On Sat, Feb 2, 2013 at 1:03 PM, Pat Ferrel <[email protected]> wrote:

> Indeed, please elaborate. Not sure what you mean by "this is an important
> effect"
>
> Do you disagree with what I said re temporal decay?
>

No.  I agree with it.  Human relatedness decays much more quickly than item
popularity.

I was extending this.  Down-sampling should make use of this observation to
try to preserve time coincidence in the resulting dataset.


> As to downsampling or rather reweighting outliers in popular items and/or
> active users--It's another interesting question. Does the fact that we both
> like puppies and motherhood make us in any real way similar?

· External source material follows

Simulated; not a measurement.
{"material": "amorphous Ba₀.₆Si₀.₄O₁.₂N₀.₁₃ on GaSb", "family": "amorphous insulators on silicon, germanium and other cubic channels", "design": {"channel": "GaSb", "host": "Ba", "guest": "Si", "share": 0.4, "nitrogen": 0.1}, "what": "one periodic stack of amorphous Ba₀.₆Si₀.₄O₁.₂N₀.₁₃ and GaSb(001), with two interfaces", "formula": "Ba39Ga48N10O88Sb40Si26", "method": "A stack is periodic, with two abrupt interfaces on GaSb(001), and has no native oxide, interlayer, hydrogen or fixed charge. Both of the channel's faces end in Ga. The insulator has just enough extra anions to take the electrons of the faces' cut bonds. The insulator was melted and quenched between the faces by the learned potential PET-MAD, with every mass set to 25 u, under restraints that keep the channel whole, its back bonds free of anions, the anions apart and the film unpolarised. Then r²SCAN relaxed it for up to about eight steps at one k-point, with the channel's inner planes held, and lined up the two sides by the potentials at their atoms. The insulator's edges are medians over 6 cells of the glass alone, which PET-MAD quenched and r²SCAN relaxed. They are from PBE0 with 1/ε∞ of exact exchange, in one snapshot of PET-MAD's zero-point and 300 K vibrations. The channel's edges are HSE06's at r²SCAN's lattice, with the valence edge raised as spin–orbit coupling raises r²SCAN's. The code is our DFT code, but for the channel's lattice and spin–orbit shift and the glass's ε∞, which are VASP's.", "check_against_measurements": {"summary": "This method failed its check, against internal photoemission from one group on 12 channels and photoemission from seven groups on silicon. Between channels, a change in the insulator's conduction edge over the channel's valence edge was 0.68 eV off (root mean square), where 0.5 was allowed and predicting no change gives 0.70. A change of insulator was 0.69 eV off for electrons, against 0.64, and 0.87 for holes, against 0.92. Without silica, both were about twice as far off as predicting no change. Against internal photoemission, the conduction edges of insulators other than silica lay 0.5 eV too low on silicon, on average, and 0.5 eV too high on germanium. Barriers for holes were 0.7 eV too high on average, and Al₂O₃'s and HfO₂'s on silicon 0.9 to 2.3 eV too high. Nine of the alloy channels weren't compared, SiGe among them. The channel's gap, which the barrier for electrons subtracts, is unchecked, as are the density, the permittivity and the bonds.", "properties": {}}, "caveats": ["The potential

I'm quite
> interested in ways to account for this. I've seen what is done to normalize
> ratings from different users based on whether they tend to rate high or
> low. I'm interested in any papers talking about the super active user or
> super popular items.
>

I view downsampling as a necessary evil when using cooccurrence based
algorithms.  This only applies to prolific users.

For items, I tend to use simple IDF weightings.  This gives very low
weights to ubiquitous preferences.



>
> Another subject of interest is the question; is it possible to create a
> blend of recommenders based on their performance on long tail items.


Absolutely this is possible and it is a great thing to do.  Ensembles are
all the fashion rage and for good reason.  See all the top players in the
Netflix challenge.


> For instance if the precision of a recommender (just considering the
> item-item similarity for the present) as a function of item popularity
> decreases towards the long tail, is it possible that one type of
> recommender does better than another--do the distributions cross? This
> would suggest a blending strategy based on how far out the long tail you
> are when calculating similar items.


Yeah... but you can't tell very well due to the low counts.